→ BRIEF:
Drawing on the text about VIE consolidation, explain in one to three sentences why the question of whether a reporting entity is the primary beneficiary of a VIE must be reconsidered on an ongoing basis.

→ TEXT BLOCK:
□ □ □
In determining whether or not we are required to consolidate the accounts of an entity, management considers factors such as our ownership interest, our authority to make decisions, the contractual and substantive participating rights of equity holders, and whether or not the entity is a VIE in which we have a controlling financial interest.

 

A VIE is an entity that does not have sufficient equity at risk to finance its activities without additional subordinated financial support from other parties or whose equity investors lack any of the characteristics of a controlling financial interest. A variable interest is an investment or other interest that will absorb portions of a VIE’s expected losses or receive portions of the entity’s expected residual returns. Variable interests are contractual, ownership, or other pecuniary interests that change with changes in the fair value of the entity’s net assets. A party is the primary beneficiary of a VIE and must consolidate it when that party has a variable interest, or combination of variable interests, that provides the party with a controlling financial interest. A party is deemed to have a controlling financial interest if it meets both of the power and losses/benefits criteria. The power criterion is the ability to direct the activities of the VIE that most significantly impact its economic performance. The losses/benefits criterion is the obligation to absorb losses from, or right to receive benefits from, the VIE that could potentially be significant to the VIE. The VIE model requires an ongoing reconsideration of whether a reporting entity is the primary beneficiary of a VIE due to changes in facts and circumstances.
□ □ □
→ DATASET CONTENT:
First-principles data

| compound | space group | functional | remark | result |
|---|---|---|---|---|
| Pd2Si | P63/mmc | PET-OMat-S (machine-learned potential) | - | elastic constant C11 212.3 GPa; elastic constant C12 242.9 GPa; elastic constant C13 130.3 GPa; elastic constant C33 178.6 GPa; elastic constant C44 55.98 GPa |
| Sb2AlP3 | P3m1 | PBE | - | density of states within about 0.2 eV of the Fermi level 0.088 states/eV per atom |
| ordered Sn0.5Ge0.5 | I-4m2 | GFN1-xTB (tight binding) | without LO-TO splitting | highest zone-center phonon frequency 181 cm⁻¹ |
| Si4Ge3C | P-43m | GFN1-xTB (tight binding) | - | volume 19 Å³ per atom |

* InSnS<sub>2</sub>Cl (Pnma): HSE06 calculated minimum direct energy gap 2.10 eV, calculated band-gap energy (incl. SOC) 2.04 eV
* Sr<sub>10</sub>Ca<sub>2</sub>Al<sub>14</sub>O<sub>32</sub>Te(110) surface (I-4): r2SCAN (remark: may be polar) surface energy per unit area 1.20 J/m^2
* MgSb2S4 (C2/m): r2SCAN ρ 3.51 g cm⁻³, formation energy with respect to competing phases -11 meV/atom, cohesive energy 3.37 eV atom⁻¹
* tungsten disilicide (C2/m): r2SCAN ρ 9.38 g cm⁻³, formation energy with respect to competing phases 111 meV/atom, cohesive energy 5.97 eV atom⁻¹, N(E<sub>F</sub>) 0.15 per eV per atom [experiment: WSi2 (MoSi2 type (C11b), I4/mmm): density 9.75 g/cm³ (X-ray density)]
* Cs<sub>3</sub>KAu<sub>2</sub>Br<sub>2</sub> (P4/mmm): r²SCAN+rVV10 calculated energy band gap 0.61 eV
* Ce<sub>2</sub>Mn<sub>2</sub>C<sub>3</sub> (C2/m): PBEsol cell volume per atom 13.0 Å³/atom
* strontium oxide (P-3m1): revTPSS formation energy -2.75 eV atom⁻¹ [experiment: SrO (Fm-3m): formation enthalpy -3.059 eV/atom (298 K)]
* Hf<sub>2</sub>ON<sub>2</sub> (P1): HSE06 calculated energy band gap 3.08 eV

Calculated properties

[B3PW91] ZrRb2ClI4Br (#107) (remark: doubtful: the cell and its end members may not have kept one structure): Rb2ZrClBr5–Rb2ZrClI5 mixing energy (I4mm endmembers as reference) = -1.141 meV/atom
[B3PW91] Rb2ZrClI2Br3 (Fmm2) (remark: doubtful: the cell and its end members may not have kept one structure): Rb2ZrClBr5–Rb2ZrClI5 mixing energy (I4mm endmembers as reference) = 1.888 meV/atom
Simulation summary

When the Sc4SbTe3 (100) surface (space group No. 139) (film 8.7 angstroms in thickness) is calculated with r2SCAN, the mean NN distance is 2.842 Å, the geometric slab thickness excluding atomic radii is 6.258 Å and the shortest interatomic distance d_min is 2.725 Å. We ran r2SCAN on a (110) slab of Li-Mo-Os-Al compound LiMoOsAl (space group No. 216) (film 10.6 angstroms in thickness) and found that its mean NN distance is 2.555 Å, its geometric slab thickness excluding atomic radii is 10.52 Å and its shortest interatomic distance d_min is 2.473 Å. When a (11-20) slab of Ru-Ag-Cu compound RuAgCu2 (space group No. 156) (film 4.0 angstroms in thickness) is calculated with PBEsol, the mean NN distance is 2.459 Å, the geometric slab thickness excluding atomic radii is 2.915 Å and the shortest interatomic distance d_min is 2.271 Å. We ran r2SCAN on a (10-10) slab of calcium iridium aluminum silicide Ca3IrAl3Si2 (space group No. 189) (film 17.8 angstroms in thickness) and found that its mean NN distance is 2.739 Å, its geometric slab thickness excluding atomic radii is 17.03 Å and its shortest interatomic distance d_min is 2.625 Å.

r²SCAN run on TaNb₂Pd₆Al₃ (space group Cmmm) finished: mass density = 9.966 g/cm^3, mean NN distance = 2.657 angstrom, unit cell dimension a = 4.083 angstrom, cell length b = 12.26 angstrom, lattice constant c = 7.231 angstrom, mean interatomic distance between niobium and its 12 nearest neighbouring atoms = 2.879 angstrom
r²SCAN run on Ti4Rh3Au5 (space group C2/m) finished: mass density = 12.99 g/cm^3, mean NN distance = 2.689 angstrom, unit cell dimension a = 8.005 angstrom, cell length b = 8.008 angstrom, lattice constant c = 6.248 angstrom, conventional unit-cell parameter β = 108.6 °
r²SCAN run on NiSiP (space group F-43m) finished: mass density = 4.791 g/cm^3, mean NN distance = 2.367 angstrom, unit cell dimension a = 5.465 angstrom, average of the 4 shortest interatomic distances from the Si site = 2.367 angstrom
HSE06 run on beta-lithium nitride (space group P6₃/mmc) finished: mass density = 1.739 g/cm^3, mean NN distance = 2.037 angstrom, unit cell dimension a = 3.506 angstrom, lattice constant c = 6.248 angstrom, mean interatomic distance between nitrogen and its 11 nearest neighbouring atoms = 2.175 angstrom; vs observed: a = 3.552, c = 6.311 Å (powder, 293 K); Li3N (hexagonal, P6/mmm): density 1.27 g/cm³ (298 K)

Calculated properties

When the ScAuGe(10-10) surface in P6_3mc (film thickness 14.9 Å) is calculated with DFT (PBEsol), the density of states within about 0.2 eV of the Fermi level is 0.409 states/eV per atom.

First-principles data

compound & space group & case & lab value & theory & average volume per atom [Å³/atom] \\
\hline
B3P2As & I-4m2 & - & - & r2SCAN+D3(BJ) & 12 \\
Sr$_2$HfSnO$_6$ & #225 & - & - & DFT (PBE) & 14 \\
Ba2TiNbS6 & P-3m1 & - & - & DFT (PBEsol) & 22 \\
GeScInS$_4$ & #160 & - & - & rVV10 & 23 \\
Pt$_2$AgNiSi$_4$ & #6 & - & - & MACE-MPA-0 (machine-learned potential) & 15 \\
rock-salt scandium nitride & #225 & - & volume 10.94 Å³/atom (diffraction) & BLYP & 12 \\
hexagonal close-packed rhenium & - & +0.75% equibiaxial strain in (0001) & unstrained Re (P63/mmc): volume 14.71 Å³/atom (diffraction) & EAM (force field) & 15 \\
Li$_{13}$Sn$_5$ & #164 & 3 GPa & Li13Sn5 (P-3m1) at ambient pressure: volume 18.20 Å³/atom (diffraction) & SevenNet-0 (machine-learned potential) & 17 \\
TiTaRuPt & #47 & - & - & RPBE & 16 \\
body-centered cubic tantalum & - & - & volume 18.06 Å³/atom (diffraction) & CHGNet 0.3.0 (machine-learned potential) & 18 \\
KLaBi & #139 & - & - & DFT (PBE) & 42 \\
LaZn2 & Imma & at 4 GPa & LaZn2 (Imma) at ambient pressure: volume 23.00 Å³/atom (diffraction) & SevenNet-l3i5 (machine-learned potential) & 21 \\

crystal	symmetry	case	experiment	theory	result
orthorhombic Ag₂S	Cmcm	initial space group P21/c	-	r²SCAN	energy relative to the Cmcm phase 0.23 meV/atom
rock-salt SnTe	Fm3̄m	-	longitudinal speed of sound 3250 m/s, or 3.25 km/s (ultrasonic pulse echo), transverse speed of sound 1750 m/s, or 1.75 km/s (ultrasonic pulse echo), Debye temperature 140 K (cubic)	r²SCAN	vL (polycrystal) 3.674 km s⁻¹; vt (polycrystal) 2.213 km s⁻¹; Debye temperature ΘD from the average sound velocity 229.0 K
□ □ □
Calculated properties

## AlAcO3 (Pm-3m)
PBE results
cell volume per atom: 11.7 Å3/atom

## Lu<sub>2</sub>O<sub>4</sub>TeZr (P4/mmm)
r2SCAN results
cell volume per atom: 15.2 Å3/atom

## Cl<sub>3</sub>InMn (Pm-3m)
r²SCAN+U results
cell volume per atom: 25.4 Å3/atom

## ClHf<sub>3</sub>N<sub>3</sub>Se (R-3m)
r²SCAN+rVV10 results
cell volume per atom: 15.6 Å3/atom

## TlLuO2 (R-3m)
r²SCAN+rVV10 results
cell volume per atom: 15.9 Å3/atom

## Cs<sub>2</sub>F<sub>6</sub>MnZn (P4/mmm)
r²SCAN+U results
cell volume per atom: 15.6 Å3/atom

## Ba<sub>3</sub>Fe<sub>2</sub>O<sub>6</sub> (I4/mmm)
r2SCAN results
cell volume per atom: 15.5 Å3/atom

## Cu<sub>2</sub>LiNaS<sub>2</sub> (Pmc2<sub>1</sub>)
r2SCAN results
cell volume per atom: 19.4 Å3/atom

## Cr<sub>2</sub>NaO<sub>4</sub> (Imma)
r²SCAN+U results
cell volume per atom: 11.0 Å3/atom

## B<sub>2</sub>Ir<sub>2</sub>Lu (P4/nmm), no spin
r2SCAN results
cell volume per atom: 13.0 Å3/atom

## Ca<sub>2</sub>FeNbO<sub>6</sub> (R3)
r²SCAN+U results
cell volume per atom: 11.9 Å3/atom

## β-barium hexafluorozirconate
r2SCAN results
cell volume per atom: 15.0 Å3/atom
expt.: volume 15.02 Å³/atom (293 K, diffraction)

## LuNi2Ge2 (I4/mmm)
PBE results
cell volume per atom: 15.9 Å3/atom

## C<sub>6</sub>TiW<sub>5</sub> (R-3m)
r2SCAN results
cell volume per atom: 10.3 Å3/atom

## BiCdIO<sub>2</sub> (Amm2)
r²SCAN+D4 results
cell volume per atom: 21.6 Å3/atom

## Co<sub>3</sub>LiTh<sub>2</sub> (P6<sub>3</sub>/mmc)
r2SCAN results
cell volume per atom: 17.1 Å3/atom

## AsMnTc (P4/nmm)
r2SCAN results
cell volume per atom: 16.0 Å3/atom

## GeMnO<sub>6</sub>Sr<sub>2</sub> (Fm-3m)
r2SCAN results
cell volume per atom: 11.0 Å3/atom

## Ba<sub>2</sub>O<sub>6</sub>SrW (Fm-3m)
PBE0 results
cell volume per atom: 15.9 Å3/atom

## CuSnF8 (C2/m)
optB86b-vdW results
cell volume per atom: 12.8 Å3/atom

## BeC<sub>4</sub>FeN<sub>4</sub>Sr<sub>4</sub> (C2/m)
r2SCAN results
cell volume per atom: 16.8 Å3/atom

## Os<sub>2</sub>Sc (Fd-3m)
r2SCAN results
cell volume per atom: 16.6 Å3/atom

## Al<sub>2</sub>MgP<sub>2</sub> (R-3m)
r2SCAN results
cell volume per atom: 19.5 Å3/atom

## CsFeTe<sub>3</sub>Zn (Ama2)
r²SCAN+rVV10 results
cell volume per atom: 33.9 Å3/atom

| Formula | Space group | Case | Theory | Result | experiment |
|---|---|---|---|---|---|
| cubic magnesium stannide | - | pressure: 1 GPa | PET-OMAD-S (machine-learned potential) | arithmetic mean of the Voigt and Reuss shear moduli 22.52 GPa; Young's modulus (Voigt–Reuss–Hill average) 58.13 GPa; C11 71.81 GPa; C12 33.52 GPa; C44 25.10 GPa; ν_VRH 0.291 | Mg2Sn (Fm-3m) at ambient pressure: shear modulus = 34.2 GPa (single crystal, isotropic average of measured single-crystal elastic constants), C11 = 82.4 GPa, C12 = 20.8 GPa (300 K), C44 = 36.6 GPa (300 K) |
□ □ □
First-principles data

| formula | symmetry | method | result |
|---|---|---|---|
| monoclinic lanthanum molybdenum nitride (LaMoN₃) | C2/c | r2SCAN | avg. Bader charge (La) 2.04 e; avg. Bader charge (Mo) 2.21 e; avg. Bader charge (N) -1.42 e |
□ □ □
→ RESULT BELOW:
The VIE model requires this ongoing reconsideration due to changes in facts and circumstances.